2011年12月13日火曜日

Large-Scale Graph Mining Using Backbone Refinement Classes

We present a new approach to large-scale graph mining
based on so-called backbone refinement classes. The method
efficiently mines tree-shaped subgraph descriptors under minimum frequency and significance constraints, using classes
of fragments to reduce feature set size and running times.
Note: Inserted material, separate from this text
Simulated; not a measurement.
{"material": "amorphous As₄₈Ga₁₇Se₃₅", "nominal_atomic_percent": {"As": 48.0, "Ga": 17.0, "Se": 35.0}, "how_its_cells_were_made": "A learned potential (a NEP) cooled 6 melts of about 100 atoms (starting temperature 1200 K) at 0.7 K/ps, under 0.3 GPa, and another, PET-MAD, annealed them. VASP, in r²SCAN+rVV10 without spin, then relaxed each glass's atoms and volume at 0 K. The melts were cooled under a load, which was chosen to bring six trial glasses near their measured densities. So fast a quench leaves more disorder than a real glass has, and the composition may really crystallise or unmix.", "caution": "Some of these results are doubtful; see the notes after them.", "cell": "Number 2 of 6. One cell's values scatter about the glass's.", "atoms_in_the_cell": {"As": 49, "Ga": 17, "Se": 36}, "structure": {"method": "A learned potential's quench, last relaxed in r²SCAN+rVV10 by our DFT code.", "cubic_cell_side_angstrom": 13.971, "positions_angstrom": {"As": [[7.59, 12.59, 3.9], [11.74, 9.15, 3.74], [6.48, 6.39, 2.15], [9.95, 10.98, 3.91], [12.09, 8.88, 1.35], [2.29, 10.74, 6.28], [1.67, 9.72, 9.77], [8.74, 6.26, 12.78], [9.17, 3.98, 11.9], [6.58, 11.79, 6.03], [9.93, 9.73, 12.44], [3.06, 0.2, 6.46], [12.06, 11.02, 12.1], [7.45, 4.14, 10.17], [8.61, 12.82, 7.06], [12.77, 11.22, 1.11], [7.41, 6.59, 10.67], [0.8, 11.98, 9.11], [6.72, 3.22, 7.16], [4.92, 7.43, 12.16], [7.24, 8.16, 3.81], [6.29, 3.75, 0.27], [6.76, 10.85, 2.34], [2.77, 8.06, 13.28], [4.98, 11.19, 12.99], [13.56, 9.09, 12.54], [3.06, 12.27, 8.08], [4.82, 8.61, 4.3], [13.42, 8.52, 10.11], [8.22, 2.35, 13.54], [6.42, 7.94, 0.2], [6.39, 0.95, 8.43], [0.87, 10.6, 2.32], [10.57, 11.51, 6.25], [0.15, 9.44, 4.46], [0.0, 11.61, 5.68], [10.67, 7.45, 11.72], [3.17, 12.44, 4.66], [6.22, 9.51, 11.63], [4.1, 6.65, 2.82], [4.32, 10.53, 2.76], [8.69, 11.93, 9.4], [1.83, 10.12, 12.25], [4.42, 9.37, 0.6], [5.54, 0.09, 6.27], [8.86, 4.14, 8.06], [5.1, 10.15, 9.53], [0.94, 12.75, 3.61], [11.53, 12.58, 2.81]], "Ga": [[6.21, 0.7, 3.84], [1.39, 6.41, 8.02], [12.68, 2.66, 0.09], [12.44, 2.49, 4.28], [9.94, 1.49, 2.89], [5.13, 1.76, 11.63], [0.13, 4.74, 11.35], [13.28, 3.29, 7.83], [8.65, 9.6, 8.65], [4.42, 2.34, 1.05], [4.78, 6.08, 6.46], [13.82, 1.04, 10.62], [1.41, 4.08, 4.95], [12.92, 6.23, 5.33], [10.93, 2.91, 10.52], [6.65, 4.13, 4.81], [1.87, 2.18, 13.5]], "Se": [[6.34, 12.27, 9.76], [9.47, 7.38, 9.57], [6.43, 8.85, 8.08], [4.18, 4.71, 4.41], [1.51, 2.76, 11.12], [9.91, 13.63, 1.34], [7.36, 0.86, 11.92], [3.18, 7.65, 7.01], [11.86, 4.13, 6.02], [5.16, 4.11, 12.17], [1.61, 4.06, 7.39], [0.69, 5.92, 3.71], [4.27, 1.42, 9.39], [5.1, 4.56, 8.24], [7.61, 2.61, 3.17], [10.79, 0.88, 5.01], [3.79, 0.64, 13.32], [13.32, 0.97, 8.28], [1.56, 6.49, 10.5], [12.33, 4.68, 9.64], [9.77, 2.01, 8.64], [2.64, 3.95, 0.92], [13.38, 7.54, 7.26], [7.16, 6.44, 5.65], [11.74, 10.37, 9.75], [11.34, 3.32, 2.15], [13.1, 4.95, 13.47], [0.19, 0.89, 0.56], [4.06, 1.13, 3.09], [9.76, 9.16, 0.81], [0.76, 1.93, 4.27], [11.8, 1.32, 12.03], [10.94, 7.0, 4.19], [6.74, 12.22, 0.35], [10.04, 9.23, 6.75], [0.89, 12.98, 11.29]]}}, "density": {"method": "The volume that VASP's r²SCAN+rVV10 gave after the learned potential's quench.", "known_error": "It was about 4% under the measured density in 32 chalcogenide glasses and films.", "g_per_cm3": 4.69}, "thermal_conductivity": {"method": "Calculated by the harmonic theory of Allen and Feldman, in r²SCAN+rVV10 without spin, by our plane-wave PAW DFT code. That relaxed the cell's atoms again at its volume, to 0.003 eV/Å, and found its force constants by perturbation theory, at 420 eV and Γ. They were interpolated to 4×4×4 wavevectors, with the long-ranged forces of the Born charges. A mode's diffusivity sums its couplings to the others by the heat flux, and we gave that sum's delta function a Gaussian's standard deviation of 0.47 meV, which is four spacings of the lower half of the modes. The modes have Bose–Einstein statistics, and the structure is frozen at every temperature. Anharmonicity, the long free paths of sound waves, any electrons' heat and a film's interfaces are left out.", "known_error": "It usually reads low, and it failed its check on changes. For about 35 chalcogenide glasses and films at room temperature, it gave a median of about 0.75 of the measured value, and 0.6 to 1.15 for eight in ten. Most bulk selenides read about 0.7, as did Ge₂Sb₂Te₅, the best-measured film, while one laboratory's films and two Te-rich glasses mostly read high. It followed the changes among bulk Ge–Ga–Se glasses, but among like tellurides it did worse than assuming none. Other temperatures are unchecked, and many such glasses soften or crystallise below 600 K.", "at_300_k_w_per_m_k": 0.181, "along_x_y_and_z_at_300_k_w_per_m_k": [0.175, 0.163, 0.204], "by_temperature_w_per_m_k": {"100 K": 0.159, "150 K": 0.171, "200 K": 0.177, "250 K": 0.179, "300 K": 0.181, "400 K": 0.183, "500 K": 0.183, "600 K": 0.184}}, "dielectric_response": {"method": "Perturbation theory in r²SCAN+rVV10 by our DFT code, on one shifted k-point, with the ions' part from the harmonic modes at Γ. One soft mode can dominate that part in a cell.", "known_error": "These weren't checked against measurements, and defect levels in a quenched cell's gap can inflate them. In 99 chalcogenide cells the electronic constant was a median 6% above that of a method in VASP, and the static one 9%. In this cell, the program warned that the k-points may be too few for this response.", "electronic_dielectric_constant": 10.4, "static_dielectric_constant": 15.9, "mean_born_charges_e": {"As": 0.41, "Ga": 2.59, "Se": -1.79}}, "notes_on_the_results": {"caution": ["Some or all of this glass's cells have partly unmixed, into domains about as wide as a cell. So the values can depend on the cell's size, and needn't be a uniform glass's."]}, "run_times": ["r²SCAN+rVV10 relaxation, perturbation theory with a field and Allen–Feldman sums in our DFT code (102 atoms): 3,469 s on 16 vCPUs (AMD EPYC)."]}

The classes are defined in terms of fragments sharing a common backbone. The method is able to optimize structural
inter-feature entropy as opposed to occurrences, which is
characteristic for open or closed fragment mining. In the
experiments, the proposed method reduces feature set sizes
by >90 % and >30 % compared to complete tree mining and
open tree mining, respectively. Evaluation using crossvalidation runs shows that their classification accuracy is similar to the complete set of trees but significantly better than
that of open trees. Compared to open or closed fragment
mining, a large part of the search space can be pruned due
to an improved statistical constraint (dynamic upper bound
adjustment), which is also confirmed in the experiments in
lower running times compared to ordinary (static) upper
bound pruning. Further analysis using large-scale datasets
yields insight into important properties of the proposed descriptors, such as the dataset coverage and the class size
represented by each descriptor. A final cross-validation run
confirms that the novel descriptors render large training sets
feasible which previously might have been intractable.